Empowering IoT Security: On-Device Intrusion Detection in Resource Constrained Devices

TL;DR

This paper presents lightweight machine learning models, including decision trees and neural networks, for real-time intrusion detection on resource-constrained IoT microcontrollers, achieving high accuracy while conserving memory.

Contribution

It introduces resource-efficient, on-device intrusion detection models tailored for microcontrollers, balancing accuracy and computational demands.

Findings

Decision tree achieves 99% detection accuracy.

Neural network achieves 96% detection accuracy.

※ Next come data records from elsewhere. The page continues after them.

Computed values

Calculations on Fm-3m BaF2(111) on Pnma YCuS2(100) with r2SCAN+rVV10 yield an ideal work of separation of 0.960 J/m^2, a d_min (film–substrate) of 2.16 angstrom and an interface dipole of -1.58 eV. With r2SCAN+rVV10 with HSE06 band edges, we obtain for the C2/m Y2Si2O7(110)/Fd-3m Ge(111) heterointerface a ΔEv (Y2Si2O7 relative to Ge) of -3.98 eV and a ΔEc (Y2Si2O7 relative to Ge) of 1.96 eV. Calculations on LuGa3 (space group Pm-3m) with r²SCAN yield an exothermicity of the reaction with Mg(s) of 0.24 eV per Mg atom and a first-step mass gain due to Mg uptake of 6.3 %. Calculations on a C2/c BiO2(100)/P-31m BaSb2O6(10-12) junction with r2SCAN+rVV10 yield an ideal work of separation of 1.04 J/m^2, a d_min (film–substrate) of 2.05 angstrom and an interface dipole of -1.78 eV. Calculations on a Fm-3m TiN(100)/Fm-3m Rb2O(100) junction with r2SCAN+rVV10 (remark: this method failed a lab check: work of separation) yield an ideal work of separation of 0.312 J/m^2. Calculations on a Pnnm NiSb2(010)/Fm-3m K2Te(111) junction, coincidence cell 2 with r2SCAN+rVV10 yield a d_min (film–substrate) of 3.20 angstrom and an interface dipole of 2.39 eV. Calculations on the CuBiP2Se6 bilayer (space group No. 148) with r2SCAN+rVV10 yield an out-of-plane interlayer stiffness of 44.4 GPa/nm, a shear stiffness of 14.2 GPa/nm and an interlayer gap d_gap (nucleus to nucleus) of 3.21 angstrom. With r2SCAN+rVV10, we obtain for Al(111) on YAlO3(001) (orthorhombic perovskite structure) (remark: this method failed a lab check: a work of adhesion's change between two substrates) an ideal work of separation of 1.29 J/m^2, a work of adhesion (limited to the metal's work of cohesion) of 1.29 J/m^2 and a wetting angle of 75.3 deg. With a dielectric-dependent hybrid with spin–orbit coupling, we obtain for PbTiO3/NaSbO3 on CaTiO3(001) a ΔEv (PbTiO3 relative to NaSbO3) of 2.42 eV, a calculated band gap Eg of PbTiO3 of 2.16 eV and a calculated band gap Eg of NaSbO3 of 3.93 eV. Calculations on the interface between Ni(001) and quartz-type SiO2(0001) with r2SCAN+rVV10 (remark: this method failed a lab check: a work of adhesion's change between two substrates) yield an ideal work of separation of 0.350 J/m^2, a work of adhesion (limited to the metal's work of cohesion) of 0.348 J/m^2 and a wetting angle of 152 deg. As measured, Ni on SiO2 has a work of adhesion of 1.02 J/m² (liquid metal, sessile drop). Calculations on Fm-3m KH(100) on I4mm Pb2ZrTiO6(110) [perovskite (100)] with r2SCAN+rVV10 yield an ideal work of separation of 1.68 J/m^2, a d_min (film–substrate) of 1.96 angstrom and an interface dipole of -1.34 eV. Calculations on half-Heusler TiFeSb with r²SCAN yield a bulk modulus of 102 GPa.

- hexagonal ordered Ga0.5Al0.5Te [P-6m2, no. 187]: r²SCAN+rVV10 1D u_rms(Ga) at 0 K 0.047 Å, 1D u_rms(Al) at 0 K 0.057 Å, 1D u_rms(Te) at 0 K 0.043 Å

NbSe2(0001) (P63/mmc)/CuPN2(100) (I-42d) was studied in r2SCAN+rVV10 with HSE06 band edges (remark: this method failed a lab check: a barrier's change between two metals on one substrate), where its E_c − E_F at the interface equals 2.17 eV and its E_F − E_v at the interface equals 1.12 eV.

Crystal & Symmetry & Method & Result \\
\hline
PtTe5 & C2/m, No. 12 & r2SCAN+rVV10 & Fermi-level DOS projected onto Pt 5d orbitals (per eV per Pt atom) 0.27; Fermi-level DOS projected onto Te 5s orbitals (per eV per Te atom) 0.019; Fermi-level DOS projected onto Te 5p orbitals (per eV per Te atom) 0.28 \\
PtSi2 & Pnnm & r²SCAN & Fermi-level DOS projected onto Pt 5d orbitals (per eV per Pt atom) 0.29; Fermi-level DOS projected onto Si 3p orbitals (per eV per Si atom) 0.29 \\
ScNbCo & C2/m & r²SCAN & Fermi-level DOS projected onto Sc 3d orbitals (per eV per Sc atom) 0.62; Fermi-level DOS projected onto Nb 4d orbitals (per eV per Nb atom) 0.73; Fermi-level DOS projected onto Co 3d orbitals (per eV per Co atom) 0.48 \\
MnRu6Si5 & Cmmm, No. 65 & r²SCAN & Fermi-level DOS projected onto Mn 3d orbitals (per eV per Mn atom) 0.48; Fermi-level DOS projected onto Ru 4d orbitals (per eV per Ru atom) 0.26; Fermi-level DOS projected onto Si 3p orbitals (per eV per Si atom) 0.077 \\
HfPd5Si & P4/mmm & r²SCAN & Fermi-level DOS projected onto Hf 5d orbitals (per eV per Hf atom) 0.13; Fermi-level DOS projected onto Pd 4d orbitals (per eV per Pd atom) 0.10; Fermi-level DOS projected onto Si 3p orbitals (per eV per Si atom) 0.36 \\
Zr (zirconium) & R-3m, No. 166 & r²SCAN & Fermi-level DOS projected onto Zr 4d orbitals (per eV per Zr atom) 0.90 \\
Sc2PdAl8 & P4/mmm, No. 123 & r²SCAN & Fermi-level DOS projected onto Sc 3d orbitals (per eV per Sc atom) 0.53; Fermi-level DOS projected onto Pd 4d orbitals (per eV per Pd atom) 0.11; Fermi-level DOS projected onto Al 3p orbitals (per eV per Al atom) 0.19 \\
Ti3MoB4 & Pm, No. 6 & r²SCAN & Fermi-level DOS projected onto Ti 3d orbitals (per eV per Ti atom) 0.67; Fermi-level DOS projected onto Mo 4d orbitals (per eV per Mo atom) 0.76; Fermi-level DOS projected onto B 2p orbitals (per eV per B atom) 0.071 \\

Crystal  Symmetry  System  Functional  Remark  Result  lab value
tetragonal ordered HfGe<sub>0.5</sub>Si<sub>0.5</sub>O<sub>4</sub>  I-4  -  revPBE  -  computed widest band gap in the vicinity of the Fermi level 4.464 eV; computed HOMO-LUMO gap 4.464 eV  -
cubic ordered Ga<sub>0.75</sub>Al<sub>0.25</sub>N  P-43m  neutral Ga antisite on the Al site, relative to the pure elements, supercell of 32 atoms  DFT-PBEsol  -  E<sub>f</sub> 1.75 eV  -
NaLi3S6  Cm  -  DFT-PBEsol  -  effective mass of electrons 0.38 m_0  -
rock-salt HfC  Fm-3m  W substituting for Hf, 1 in 16  TPSS  doubtful: it includes the strain energy of another functional's geometry  substitutional energy 1.97 eV  -
trigonal Al<sub>3</sub>PAs<sub>2</sub>  P3m1  (11-20) surface, 8.0 Å thin film  DFT-HSE06  -  computed band-gap energy 1.91 eV  -
tetragonal ordered Nb<sub>0.5</sub>Ta<sub>0.5</sub>C  P4/mmm  -  DFT-PBE  -  electronic density of states near the Fermi level (within about 0.4 eV) 0.348 states/eV per atom  -
monoclinic ordered Na<sub>0.5</sub>Li<sub>0.5</sub>NbBr<sub>6</sub>  Pc  freestanding sheet, 1 layer thick  PBE+D3(BJ)  -  electron affinity 5.20 eV  -
Zr2GeSi3N8  Pm  -  DFT-PBE  doubtful  effective mass of electrons 0.89 m_0  -
gamma-GaSe  R3m  sheet, 1 layer  DFT-r2SCAN  doubtful: it includes the strain energy of another functional's geometry  E<sub>f</sub> -0.69 eV atom⁻¹  -
YGa3O6  R3  -  PBE0  -  computed band-gap energy 5.42 eV  -
orthorhombic ordered Mg<sub>0.5</sub>Zn<sub>0.5</sub>O  Cmmm  -  PBE+D3(BJ)  doubtful: it includes the strain energy of another functional's geometry  E<sub>f</sub> -2.06 eV atom⁻¹  -
tetragonal hafnium(IV) oxide  -  -  MACE-MPA-0+D3(BJ) (machine-learned potential)  -  E<sub>f</sub> -3.77 eV atom⁻¹  HfO2 (monoclinic, P21/c): formation enthalpy = -1113 kJ/mol (298 K)
orthorhombic Rb<sub>2</sub>Se<sub>3</sub>  Cmc2<sub>1</sub>  (110) surface, 18.7 Å thin film  DFT-PBEsol  -  valence band maximum below the vacuum level 3.95 eV  -
zinc blende boron monophosphide  F-43m  (110) surface, 9.6 Å thin film  PBEsol+D3(BJ)  -  electron affinity 5.19 eV  -
orthorhombic ordered Al<sub>0.75</sub>In<sub>0.25</sub>P<sub>0.25</sub>As<sub>0.75</sub>  Amm2  neutral vacant As site (next to 3 Al and 1 In), relative to the pure elements, supercell of 32 atoms  DFT-PBE  doubtful: it includes the strain energy of another functional's geometry  E<sub>f</sub> 3.09 eV  -
hexagonal ordered Si<sub>0.5</sub>Ge<sub>0.5</sub>  P-6m2  In replacing Si (next to 4 Ge), with 25% indium  DFT-PBEsol  -  a 3.940 Å; cell length c 13.57 Å; mean dopant-site bond length (CN = 4) 2.631 Å; relative variation of the volume per atom 6.497 %  -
Simulation summary

GGA-PBEsol gives Au3Ta (Pm-3m, no. 221) a volume of 17 Å³/atom.
r2SCAN+D3(BJ) predicts that SiH8 (I-4m2, no. 119) (at 1 GPa) (remark: without LO-TO splitting) has a highest zone-center phonon of 4375 cm-1.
Simulation summary

We ran PBE on TaMo3As4 (P-6m2) (+1% uniaxial strain along [0001]) and found that its mean strain normal to the load axis is -0.388 %.
When PbSiGe2 (P3m1) (-0.75% uniaxial strain along [0001]) is calculated with r²SCAN, the mean strain normal to the load axis is 0.139 %.
We ran PBE on ordered Ge0.125Si0.875C (P3m1) (-2.25% uniaxial strain along [0001]) and found that its mean strain normal to the load axis is 0.218 %.
When PdNi3 (P4/mmm) (-3.6% uniaxial strain along [110]) is calculated with PBE, the mean strain normal to the load axis is 1.479 %.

Calculated properties

| Formula | Space group | System | Functional | Work function [eV] |
|---|---|---|---|---|
| Pd2SnBi | Pmmn, orthorhombic | (001) facet | r²SCAN+rVV10 | 4.39 |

Both models are suitable for real-time IoT security on microcontrollers.

Abstract

IoT devices particularly microcontrollers are challenged by their inherent limitations in processing capabilities, memory capacity, and energy conservation. Securing communication within IoT networks is further complicated by the heterogeneity of devices and the myriad of potential security threats. Our study introduces a lightweight model that utilises machine learning algorithms to achieve a notable detection accuracy of 99% using a decision tree method and 96% using a neural network in identifying cyber threats, including Denial of Service and Man-in-the-Middle attacks which make up the majority of the attacks these devices face. While the decision tree method offers higher accuracy, it requires more computational resources, whereas the neural network approach, despite a slightly lower accuracy, is more memory-efficient. Both methods enhance the real-time monitoring and defence of IoT networks, safeguarding the transmission of data. Additionally, our approach is tailored to conserve memory and optimise computational demands, rendering it suitable for deployment on microcontrollers with limited resources.